Siliciclastic sediments in a 323 m Craven County core provide a record of Cenomanian-Maastrichtian base-level lowering. Through application of wireline log analysis, facies analysis, process sedimentology, and hydraulic head, sequences are identified. ⁸⁷Sr/⁸⁶Sr dates and calcareous nannofossil zonation provide a time framework for sequences and help establish correlation to the regional stratigraphic framework.

Cretaceous sequences vary from fluvial to marginal marine to exclusively marine. In marine sequences, the transgressive systems tract (TST) overlies sequence boundaries characterized by: 1) erosional features, 2)weathering profiles, 3) or faunal and floral gaps. In the middle to outer shelf, the TST consists of fine to coarse, retrogradational, fairly well-sorted, thin siliciclastic sand that is commonly glauconitic. TST parasequences are thin (3 m) and each younger parasequence contains finer sand.

The overlying highstand systems tract (HST) represents a series of aggradational and progradational parasequences that first thicken and then thin upward as accommodation moves laterally. Coarser sediments at the top of the HST usually have better porosity and permeability than sediments in the early, more aggradational part of the HST. Gamma-ray log analysis demonstrates that parasequences in the lower HST have greater clay content that gradually diminishes upward in the late HST. Condensed sections usually exhibit the highest gamma ray response within the sequence and are confining units.

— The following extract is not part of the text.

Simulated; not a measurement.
{"formula": "CoGaAlO4", "space_group": "P4_1", "property": "orbital make-up of the electronic states", "method": {"name": "r²SCAN+U (U = 2.3 eV on Co), with Löwdin's projections of the states", "program": "our DFT code", "known_error": "In our tests on eleven compounds of Cr to Ni, VASP's U, which acts on other orbitals than our DFT code's, gave the d states 1 to 9 points more of the valence edge, in one made the lowest empty state another band's, and moved the d states' centre up by up to 0.4 eV and the anion's p down by up to 0.6 in the five where those were compared, while another choice of orbitals often changes a share by 10 to 60% of itself."}, "notes": ["Our DFT code projects the states on free atoms' orbitals, made orthogonal by Löwdin's method, and our own script averages over energy, so counts and shares are approximate.", "A shell's centre is the mean energy of the middle 80% of its filled states, over all its element's atoms, and its marks are the means around their 10% and 90% points. Its count includes its share of the bonds, so a formally empty shell has one too.", "What a shell has below the lowest energy that is counted, as in the 2s bands of N, O and F, is left out, so its count can be short.", "Energies are from the valence-band top, and states are counted down to −12 eV, or −17 for Ga 4s. A shell may have gaps between its marks, so its centre is a mean and needn't be a level. Weight in a distant band can pull a mark far out, and the centre too.", "The U lowers the filled states of the shell that it acts on and raises the empty ones, so these figures depend on its size.", "The shares of the highest filled and the lowest empty state are means over any states that are degenerate with them. Those within 0.3 eV can differ, since a flatter band nearby can outweigh that state.", "The rest of the states lies in shells that aren't named, such as most elements' outer s, or in no orbital, as between the atoms. At the lowest empty state it is so large that the named shells are a poor description. Most metals' empty p shells aren't projected on, so their neighbours' counts and shares take in part of that weight.", "The remaining notes are on the crystal's structure and ground state.", "In our tests on oxides, the gap in r²SCAN with a U missed measured ones by 0.5 eV on average, and was about as often too wide as too narrow.", "r²SCAN+U can choose the wrong magnetic order, or give one to a crystal that really has none.", "With a U, an order of the d orbitals can distort a crystal far more than it really does."], "caution": "The crystal's structure or ground state is in some doubt; see the notes after the results.", "structure": {"cell": {"a": 5.818, "c": 8.104}, "sites": [["Co", "4a", 0.0002, 0.245, 0], ["Ga", "4a", 0.2566, 0.7427, 0.1243], ["Al", "4a", 0.2481, 0.4994, 0.7489], ["O", "4a", 0.0152, 0.7271, 0.7549], ["O", "4a", 0.0178, 0.268, 0.7424], ["O", "4a", 0.2674, 0.4845, 0.9842], ["O", "4a", 0.2697, 0.5138, 0.5149]], "relaxed_in": "r²SCAN+U (U = 2.3 eV on Co)", "starting_structure": "a calculated one from the Open Quantum Materials Database"}, "values": {"filled_shells": {"Co 3d": {"electrons_per_atom": 7.2, "centre_eV": -2.33, "lower_mark_eV": -5.3, "upper_mark_eV": -0.2}, "Ga 4s": {"electrons_per_atom": 0.5, "centre_eV": -6.84, "lower_mark_eV": -8.0, "upper_mark_eV": -4.1}, "Ga 4p": {"electrons_per_atom": 0.8, "centre_eV": -4.8, "lower_mark_eV": -6.7, "upper_mark_eV": -2.5}, "Al 3p": {"electrons_per_atom": 0.6, "centre_eV": -4.94, "lower_mark_eV": -6.7, "upper_mark_eV": -2.9}, "O 2p": {"electrons_per_atom": 5.1, "centre_eV": -3.71, "lower_mark_eV": -6.5, "upper_mark_eV": -1.4}}, "shares_within_0.3_eV_of_the_valence_band_top_percent": {"Co 3d": 62, "O 2p": 36, "the rest": 2}, "shares_within_0.3_eV_of_the_conduction_band_bottom_percent": {"Co 3d": 62, "Ga 4s": 11, "O 2p": 5, "Ga 4p": 1, "the rest": 21}, "shares_of_the_highest_filled_state_percent": {"Co 3d": 83, "O 2p": 16, "the rest": 1}, "shares_of_the_lowest_empty_state_percent": {"Ga 4s": 33, "O 2p": 5, "Co 3d": 1, "the rest": 60}}, "ground_state": {"method": "r²SCAN+U", "program": "our DFT code", "energy_above_hull_meV_per_atom": 6, "magnetic_order": "antiferromagnetic"}, "notes_on_the_results": {"notes": ["The remaining notes are on the crystal's structure and ground state.", "The crystal's structure is within 0.1 Å of space group P4_122.", "The crystal's relaxation began in space group P4_122 with 28 atoms in the primitive cell, and didn't keep that symmetry.", "The electrons with a U may settle in several states, and this is the lowest that a search found in this cell."]}, "run_times": {"this_property": ["Our DFT code, r²SCAN+U single point with density of states (56 atoms, 3×3×3 k-mesh, 7×7×7 k-mesh for the density of states, spin-polarised): 3.9 min on 16 vCPUs (AMD EPYC)."]}}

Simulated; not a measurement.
{"formula": "HfPdGa", "space_group": "P-62c", "property": "electron–phonon coupling and superconductivity", "method": {"name": "Harmonic phonons and their coupling to the electrons by linear response in r²SCAN, without spin–orbit coupling, and then the isotropic Eliashberg equations, with an assumed μ* of 0.13, the conventional value (arXiv:cond-mat/9604124), which we take at the phonons' root mean square energy", "program": "dft", "known_error": "In our tests on 39 superconductors it gave 0.3 to 5.5 times the measured transition temperature, and typically 1.3 times, on 20 its λ was typically 1.5 times the value inferred from experiment, and a few metals that hardly superconduct, or don't, got transitions of up to 12 K."}, "notes": ["The mesh of phonons stands for a supercell 14 Å wide. The electrons' smearing of 0.4 eV, with which the phonons were calculated, can hide a weak charge-density wave. For the sums over the Fermi surface, the phonons and their coupling were interpolated onto a much denser mesh.", "Our own script gets the gap at 0 K, which is Δ and not 2Δ, from the isotropic transition by Mitrović's fit, the coherence length from that gap, and the penetration depth from λ and the plasma energy, as means over directions for a crystal without defects."], "caution": "Some of these results are doubtful; see the notes after them.", "values": {"electron_phonon_coupling_lambda": 0.56, "lambda_by_the_element_that_moves": {"Hf": 0.21, "Pd": 0.21, "Ga": 0.14}, "three_lowest_branches_share_of_lambda_percent": 38, "most_strongly_coupled_share_of_the_zone_that_gives_half_of_lambda_percent": 26, "superconducting_temperature_K": 1.1, "superconducting_temperature_at_other_mu_star_K": {"0.10": 1.7, "0.16": 0.65}, "superconducting_temperature_anisotropic_K": 1.2, "superconducting_temperature_by_mcmillans_formula_K": 1.3, "superconducting_temperature_by_allen_and_dynes_formula_K": 1.3, "superconducting_gap_meV": 0.17, "gap_spread_percent": 34, "london_penetration_depth_nm": 130, "coherence_length_nm": 200, "sommerfeld_coefficient_with_phonon_enhancement_mJ_per_K2_per_mol_of_formula_units": 3.8, "states_of_both_spins_at_fermi_level_per_eV_per_atom": 0.35, "plasma_energy_eV": 1.9, "root_mean_square_fermi_speed_1e6_m_per_s": 0.25, "coupling_weighted_logarithmic_mean_phonon_energy_meV": 9.1, "coupling_weighted_root_mean_square_phonon_energy_meV": 12, "lambda_times_mean_square_phonon_energy_meV2": 83, "phonon_energy_below_which_half_of_lambda_lies_meV": 9.9, "highest_phonon_energy_meV": 29}, "structure": {"cell": {"a": 7.152, "c": 6.922}, "sites": [["Hf", "6h", 0.0216, 0.409, 0.25], ["Pd", "2b", 0, 0, 0.25], ["Pd", "4f", "1/3", "2/3", 0.5318], ["Ga", "6g", 0.7314, 0, 0]], "relaxed_in": "r²SCAN", "starting_structure": "a measured one from the Crystallography Open Database"}, "ground_state": {"method": "r²SCAN", "program": "dft", "energy_above_hull_meV_per_atom": 5, "magnetic_order": "none"}, "notes_on_the_results": {"notes": ["The anisotropic transition temperature is from equations that let the gap vary over the Fermi surface, and follow the density of states away from the Fermi level. At a quarter of that temperature, the middle 90% of the states at the Fermi level have gaps of 0.15 to 0.21 meV, a spread of 34% of their mean.", "With an eighth of the points on the mesh for the Fermi surface, λ comes out 3% lower, and the transition 0.1 K lower. The full mesh's density of states is within 3% of the converged one. The phonons' own mesh wasn't refined.", "The remaining notes are on the crystal's structure and ground state.", "The crystal lies 5 meV per atom above another structure of this formula, one built by analogy with a form of HfPdGe, in space group P2_1/m."]}, "run_times": {"this_property": ["r²SCAN single point, 2 runs (18 atoms): 27 s (4×4×4 k-mesh) and 79 s (7×7×7 k-mesh) on 4 vCPUs (Intel Xeon).", "r²SCAN relaxation (18 atoms, 162 k-points, 2 steps): 28 s on 16 vCPUs (Intel Xeon).", "r²SCAN DFPT electron–phonon coupling with its ground state, Boltzmann resistivity and Eliashberg equations (18 atoms, 4×4×4 k-mesh, 2×2×2 q-mesh, 12×12×12 fine k- and q-mesh): 31 min on 60 vCPUs (Intel Xeon).", "Together these used 31 vCPU-hours."]}}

Resistivity measurements through a complete marine depositional sequence indicate that suitable aquifer zones are contained within the thinner TST and the upper parts of the thicker HST. In some cases, hydraulic connectivity exists between the HST of an older sequence and the overlying TST of a younger sequence. In sequences where fluvial, fluvial-lacustrine, and deltaic sediments are common, the lower siliciclastic channel sands and distributary mouth bar complexes have the greatest porosity. The gamma-ray log indicates that these sands have little clay and are suitable aquifers.